The case is unusual because African leaders are rarely taken to court once they leave power, particularly when their own party remains in charge.
But President Cyril Ramaphosa has made fighting corruption a priority since he took power in February as part of a reform agenda that aims to revitalize the economy and attract investment.
Zuma’s lawyers say he will challenge the decision to prosecute the case. The speed with which prosecutors have moved against the 76-year-old is a sign of his waning influence since he was replaced by Ramaphosa, his former deputy.
“It’s obvious that the case should not go on,” Zuma told supporters from a stage in Durban, where High Court Judge Mjabuliseni Madondo earlier adjourned the arms deal case until July 27 after a 15-minute procedural hearing.

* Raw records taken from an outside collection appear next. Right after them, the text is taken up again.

With r²SCAN+rVV10, we obtain for HgGeO3 (C2/m) (remark: doubtful: it includes the strain energy of another functional's geometry) a formation energy from the elements of -1.19 eV per atom.
With DFT-PBEsol, we obtain for SrSiAs (R3) a unit cell dimension a of 9.749 Å, a cell length c of 10.99 Å, a ρ_calc of 4.200 g/cm3 and an average nearest-neighbor distance of 2.676 Å.
Calculations on ordered Sn0.5Si0.5C (P6_3mc) (+1.5% shear strain between [1-100] and [0001]) with DFT-PBEsol yield a theoretical E_g^dir of 2.123 eV.
With DFT-PBE, we obtain for LuFe4B (P6/mmm) a largest atomic spin magnetic moment of 2.460 Bohr magnetons.
Calculations on ordered Zr0.5Ti0.5Si2 (Amm2) (+1% biaxial strain in the (001) plane) with DFT-PBEsol yield a theoretical E_gap of 0.00 eV.
In experiments on SrTiO3 (Pm-3m), the formation enthalpy is -398.9 kcal/mol. Calculations on cubic perovskite SrTiO3 (started as Pm-3m) with revPBE (remark: doubtful: it includes the strain energy of another functional's geometry) yield a formation energy from the elements of -2.93 eV per atom.
With DFT-PBEsol, we obtain for ordered Hf0.5Ti0.5Te2 (Cmmm) a volume of 29.1 Å^3/atom.
With DFT (LDA), we obtain for ordered Sn0.25Ge0.375Si0.375 (R3m) an average DOS within approximately ±0.2 eV of the Fermi level of 0.051 states/eV per atom.
Calculations on MgZnF4 (Cmmm) (-0.8% uniaxial strain along [010]) with DFT (LDA) yield a lowest zone-center optical phonon frequency (negative if imaginary) of 45.20 cm-1.
As measured, MgTe (P63mc) has a volume of 33.00 Å³/atom (diffraction). Calculations on wurtzite MgTe with PET-MAD-S 1.6 (machine-learned potential) yield a volume of 33.8 Å^3/atom.
When unstrained C (Fd-3m) is measured, the volume is 5.67 Å³/atom (293 K, diffraction). With PET-MAD-S 1.6 (machine-learned potential), we obtain for cubic diamond (C) (-0.5% biaxial strain in the (001) plane) a volume of 5.6 Å^3/atom.
With RPBE, we obtain for ordered Hf0.5Zr0.5Ge0.5Sn0.5O4 (I-4) (remark: doubtful) a m_h* (harmonic average over directions) of 3.323 m_0.
Calculations on YScV2O6 (P-3m1) (no spin) with WC (remark: doubtful: it includes the strain energy of another functional's geometry) yield an energy relative to the solution obtained from ferromagnetic initial spins of 244.8 meV per V atom.
Experiment gives BaO (Fm-3m) a C44 of 35.5 GPa (single crystal, 293 K, ultrasonic). Calculations on rock-salt BaO (Fm-3m) with DFT-PBE yield an elastic constant C44 of 36.43 GPa.
With DFT-PBE, we obtain for an ultrathin sheet of VSnS4 (+2% uniaxial strain in its plane, at right angles to a shortest lattice vector) an E_vac − E_F of 5.94 eV.
Calculations on Pb3SnNb2O9 (P4/mmm) (on the lattice of Pb3SnTi2O9) with DFT-PBEsol yield an average DOS within approximately ±0.4 eV of the Fermi level of 0.273 states/eV per atom.
Calculations on PdGe (Pmma) with DFT-r2SCAN (remark: doubtful) yield an avg. Fermi velocity v_F of 6.857 10⁵ m/s.
Calculations on TiSiC2 (P63mc) (-4.5% uniaxial strain along [1-100], other dimensions held) with SevenNet-l3i5 (machine-learned potential) yield a lowest zone-center optical phonon frequency (negative if imaginary) of 70.31 cm-1.
With DFT-r2SCAN, we obtain for Be4ReGa (F-43m) (+3% uniaxial strain along [111]) an average DOS within approximately ±0.2 eV of the Fermi level of 0.476 states/eV per atom.
With DFT-HSE06, we obtain for Pb3Hg2ZnTe6 (P3m1) a theoretical E_g^dir of 0.826 eV.
In experiments on AuAgCd2 (Fm-3m), the volume is 18.35 Å³/atom (diffraction). Calculations on AuAgCd2 (Fm-3m) with DFT-PBE yield a volume of 19.4 Å^3/atom.
With WC, we obtain for ordered In0.75Ga0.25Te0.5Se0.5 (F222) (at 4.5 GPa) a volume of 24.2 Å^3/atom.
With DFT-PBE, we obtain for TiMoCoAl5 (P4/mmm) (+1% uniaxial strain along [100]) a volume of 14.7 Å^3/atom.
Calculations on Fe2SbTe (P-6m2) (-0.8% uniaxial strain along [0001]) with DFT-HSE06 yield a magnetic moment per atom of 1.12 μB per atom.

Compound & Space group & Method & Result \\
\hline
MgRuIr6 & P4/mmm & r2SCAN meta-GGA & unscreened plasma energy of the conduction electrons 5.74 eV; smallest principal Drude plasma energy ħω_p 4.47 eV; −Re(ε)/Im(ε) at a wavelength of 633 nm 0.45; solar absorptance of an opaque sample 25 %; visible light transmission (VLT) through a 10 nm film 8 %; spectral width of the hyperbolic regime 0.00 eV \\
Ba$_5$Bi$_3$F & #140 & r²SCAN+rVV10 shifted to the HSE06 gap & calculated absorption onset relative to the band gap 0.06 eV; energy at which direct absorption first reaches 10 per micrometre 1.48 eV; direct absorption coefficient at 589 nm 27 per μm; maximum theoretical PV efficiency for a 0.5-micrometer-thick absorber (direct absorption only) 29.5 % \\
Zr$_2$Mo$_3$Ir & #194 & r2SCAN meta-GGA & ε$_2$ at 3 eV excluding the intraband (Drude) term 23; ε$_2$ at 5 eV excluding the intraband (Drude) term 14 \\
TaRhIrGa & #119 & r2SCAN meta-GGA & reflectance at 450 nm 52 %; reflectance at 550 nm 51 %; reflectance at 633 nm 52 %; reflectance at 650 nm 52 % \\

Simulation summary

LDA run on PuNTe (P4/nmm, no. 129), (001)-plane biaxial strain: +3%, cell clamped out of plane finished: density of states N(E) averaged over approximately EF ± 0.2 eV = 2.027 states/eV per atom, spin polarization near the Fermi level = 74.27 %, largest local spin magnetic moment μ_spin = 3.438 Bohr magnetons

First-principles data

Sn(NMe2)4 adsorbed on bare W(110), molecular adsorption, coverage 0.88 nm⁻² by r2SCAN+rVV10 (remark: at best metastable, as a reacted form is lower in r2SCAN+rVV10) -> E_def(surface) 0.48 eV, adsorbate contribution to the deformation energy 2.32 eV, adsorbate-surface interaction energy E_int at the adsorbed geometry -6.50 eV, non-local van der Waals contribution to the adsorption energy -1.36 eV
the gas-phase dissociative electron attachment e⁻ + TaCl4 → TaCl3⁻ + Cl by ωB97M-V//ωB97X-D3(BJ) (remark: not checked against measurements; a ground state's spin is unsure) -> reaction threshold energy from thermochemistry at 0 K 3.00 eV
the reaction SiCl2I2* → SiClI2* + Cl* on Si-terminated tetragonal WSi2(112) by RPBE//rev-vdW-DF2 (remark: further bonds break past the saddle) -> saddle-point energy with respect to the gaseous reactant 0.37 eV
Hf in P63/mmc, hexagonal, substitutional Nb solute on the Hf site at the (0001) deformation fault (I2) by RPBE on r2SCAN geometries (remark: not checked against measurements) -> ΔE_seg (site adjacent to the fault plane, nearest position, negative = segregation favored) -0.144 eV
Simulation summary

[PET-OMAD-S (machine-learned potential)] VTiTaSi6 in Fmm2: volume = 14 Å³/atom
[PBEsol] Al4CuCo in R-3m (remark: without LO-TO splitting): highest-frequency Γ mode without LO–TO splitting = 324 1/cm
[r²SCAN] MoFeTi in Imma: DOS within ~0.2 eV of EF = 0.871 states/eV per atom
[r²SCAN] CdZn2MgS2Se2 in Pm: lowest ω_opt(Γ) (< 0 if imaginary) = 50.69 1/cm, ⟨ε∞⟩ = 5.381, mean long-wavelength refractive index = 2.320
[r²SCAN] AlTlPAs in Cm: hole effective mass (harmonic mean over directions) = 0.141 m0
[HSE06] AcCsTeSe in R3m, +0.5% strain applied along the [11-20] axis: calculated smallest valence-to-conduction band gap at the same k-point = 3.075 eV
[HSE06] FePdOTe in P4/nmm, -0.5% strain applied along the [110] axis (remark: doubtful: it relaxed to a cell whose proportions differ from the given one's by over 8%): calculated VBM–CBM gap = 0.0 eV
[PBEsol] Pt2TaMg in P4/mmm: DOS within ~0.2 eV of EF = 0.382 states/eV per atom, Fermi-surface average of vF = 6.460 10⁵ m/s, arithmetic mean of the Voigt and Reuss shear moduli = 96.76 GPa, Young's modulus (Voigt–Reuss–Hill average) = 245.9 GPa, elastic stiffness c11 = 349.1 GPa, elastic stiffness c12 = 79.53 GPa
[PBEsol+DMFT] VSnS2Se2 in Pm, at 6 GPa: max. long-lived d moment (PM state) = 0.892 μ_B, max. instantaneous d moment = 1.969 μ_B, mass enhancement m*/m = 1.753
[r²SCAN] InK4I3Br2 in C2/m, +2% strain applied along the [010] axis (remark: without LO-TO splitting): highest-frequency Γ mode without LO–TO splitting = 125 1/cm
[r²SCAN] Zr4In2BN in P-3m1: unit cell dimension a = 3.391 angstrom, unit-cell edge length c = 14.98 angstrom, ρ = 6.896 g cm⁻³, mean nearest-neighbour distance = 2.529 angstrom
[r²SCAN] alpha-titanium in P63/mmc: ρ0λ within the basal plane = 13.08 10⁻¹⁶ Ω m², ρλ along the c-axis = 10.50 10⁻¹⁶ Ω m²
[r²SCAN] SnMgLi2Se4 in P2/m: heat of formation = -1.1 eV/atom
[SOGGA11] Cu3La2Ge in Pmm2: DOS within ~0.2 eV of EF = 0.593 states/eV per atom
[HSE06] In2BiSb in P4mm: calculated VBM–CBM gap = 0.0 eV
[PBEsol] B5P3Sb2 in R3m, (0001) plane strained biaxially by +1% (remark: without LO-TO splitting): highest-frequency Γ mode without LO–TO splitting = 780 1/cm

{"formula": "YNi2Al", "sg": "Pmma", "xc": "r²SCAN", "ε″ (interband, 0.5 eV)": 79, "ε″ (interband, 0.75 eV)": 55, "ε″ (interband, 1 eV)": 40, "ε″ (interband, 1.25 eV)": 31, "ε″ (interband, 1.5 eV)": 25, "ε″ (interband, 2 eV)": 16}
{"formula": "SrY2AgAu2In3", "sg": "Amm2", "xc": "r²SCAN", "ε″ (interband, 0.5 eV)": 24, "ε″ (interband, 0.75 eV)": 31, "ε″ (interband, 1 eV)": 49, "ε″ (interband, 1.25 eV)": 36, "ε″ (interband, 1.5 eV)": 27, "ε″ (interband, 2 eV)": 19}
{"formula": "Ca3Pt9B2As", "sg": "P-3m1", "xc": "r²SCAN", "ε″ (interband, 0.5 eV)": 46, "ε″ (interband, 0.75 eV)": 41, "ε″ (interband, 1 eV)": 36, "ε″ (interband, 1.25 eV)": 30, "ε″ (interband, 1.5 eV)": 27, "ε″ (interband, 2 eV)": 23}
{"formula": "YMgRh2", "sg": "Fm-3m", "xc": "r²SCAN", "ε″ (interband, 0.5 eV)": 6.2, "ε″ (interband, 0.75 eV)": 48, "ε″ (interband, 1 eV)": 46, "ε″ (interband, 1.25 eV)": 35, "ε″ (interband, 1.5 eV)": 19, "ε″ (interband, 2 eV)": 17}
{"formula": "NiPdGa2", "sg": "P21", "xc": "r²SCAN", "ε″ (interband, 0.5 eV)": 46, "ε″ (interband, 0.75 eV)": 45, "ε″ (interband, 1 eV)": 27, "ε″ (interband, 1.25 eV)": 26, "ε″ (interband, 1.5 eV)": 28, "ε″ (interband, 2 eV)": 26}
{"formula": "Sr8IrGa2", "sg": "C2/m", "xc": "r²SCAN", "ε″ (interband, 0.5 eV)": 37, "ε″ (interband, 0.75 eV)": 34, "ε″ (interband, 1 eV)": 20, "ε″ (interband, 1.25 eV)": 18, "ε″ (interband, 1.5 eV)": 18, "ε″ (interband, 2 eV)": 14}
{"formula": "Sc2GeS", "sg": "R-3m", "xc": "r²SCAN", "ε″ (interband, 0.5 eV)": 19, "ε″ (interband, 0.75 eV)": 14, "ε″ (interband, 1 eV)": 15, "ε″ (interband, 1.25 eV)": 16, "ε″ (interband, 1.5 eV)": 16, "ε″ (interband, 2 eV)": 14}
{"formula": "YTiAs2", "sg": "R-3m", "xc": "r²SCAN", "ε″ (interband, 0.5 eV)": 101, "ε″ (interband, 0.75 eV)": 24, "ε″ (interband, 1 eV)": 11, "ε″ (interband, 1.25 eV)": 9.4, "ε″ (interband, 1.5 eV)": 10, "ε″ (interband, 2 eV)": 12}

First-principles data

Within optPBE-vdW, cubic CdO2 in Pa-3 is found to have a volume of 13.2 Å³ per atom.
Ti3VMo2Ru2N4 in C2 was studied in r²SCAN, where its volume equals 11.6 Å³ per atom.
Zr2TiNbN4 in I4/mmm was studied in GGA-PBEsol, where its volume equals 10.9 Å³ per atom.
Within GGA-PBEsol, ordered MoSi0.5Ge1.5 in Cm is found to have a transverse speed of sound in a polycrystal of 4.321 km/s and an elastic Debye temperature of 581.8 K.
Within GGA-PBEsol, TaAgPtNi in I-4m2 is found to have a resistivity times mean free path, ρλ (mean over directions) of 12.59 10⁻¹⁶ Ω m², a resistivity times mean free path, ρλ (in the basal plane) of 9.302 10⁻¹⁶ Ω m², a resistivity times mean free path, ρλ (along c) of 42.90 10⁻¹⁶ Ω m² and a Poisson's ratio (Hill average) of 0.359.
ordered Sn0.125Si0.875 in R3 ((0001) plane strained biaxially by +1.5%) was studied in GFN1-xTB (tight binding), where its energy relative to the unstrained cell equals 4.166 meV/atom and its mean in-plane stress, positive in tension equals 2.157 GPa.
RuIr4 intermetallic in R-3m was studied in OFR2, where its theoretical band gap equals 0.00 eV.
B3Sb2P in Cmc21 was studied in HSE (remark: doubtful: it includes the strain energy of another functional's geometry), where its formation energy equals 0.09 eV per atom.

Calculated properties

Task: estimate the ωB97X-D3(BJ) result for the reactant complex of the gas-phase protolysis NbBr5 + HCOOH → Nb(HCOO)Br4 + HBr (singlet).
Answer: r(H–Br) for the bond made in the reaction 2.25 Å and MBO of the H–Br bond that forms in the reaction 0.12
First-principles data

We ran GGA-PBE on marcasite-type FeSe2 in Pnnm and found that its formation energy is -0.36 eV per atom. When it is measured, the formation enthalpy is -108.7 kJ/mol, or -0.3755 eV/atom (powder, 298.15 K, assessed thermochemical data).
When Co₅H in C222₁ is calculated with r²SCAN, the density is 8.92 g/cm³, the cohesive energy is 4.28 eV/atom and the states at Fermi level is 0.64 per eV per atom.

“I did nothing, there are people who just like to make trouble for me,” said Zuma, who remains popular in his Zulu heartland where the case is being heard.
Zuma shook hands and laughed with supporters as he left the court. Outside, hundreds of supporters sang his name and waved placards, while religious leaders gave tributes to him.
Zuma said he could reveal secrets about people who were still in power and who he said were corrupt.
Lawyers for the state and the defense are yet to agree on a date for trial. The state says it could be ready in November.
The national prosecutor this week turned down a request to delay Friday’s hearing pending the outcome of a separate court case over the state paying Zuma’s legal fees.
Charges over the arms deal were filed but then set aside by the National Prosecuting Authority shortly before Zuma ran for president in 2009. After his election, his opponents fought a lengthy legal battle to have the charges reinstated, finally succeeding in 2016.
Zuma’s supporters say the former president, whose nine years in power were marked by economic stagnation and credit rating downgrades, is the victim of a politically motivated witch-hunt.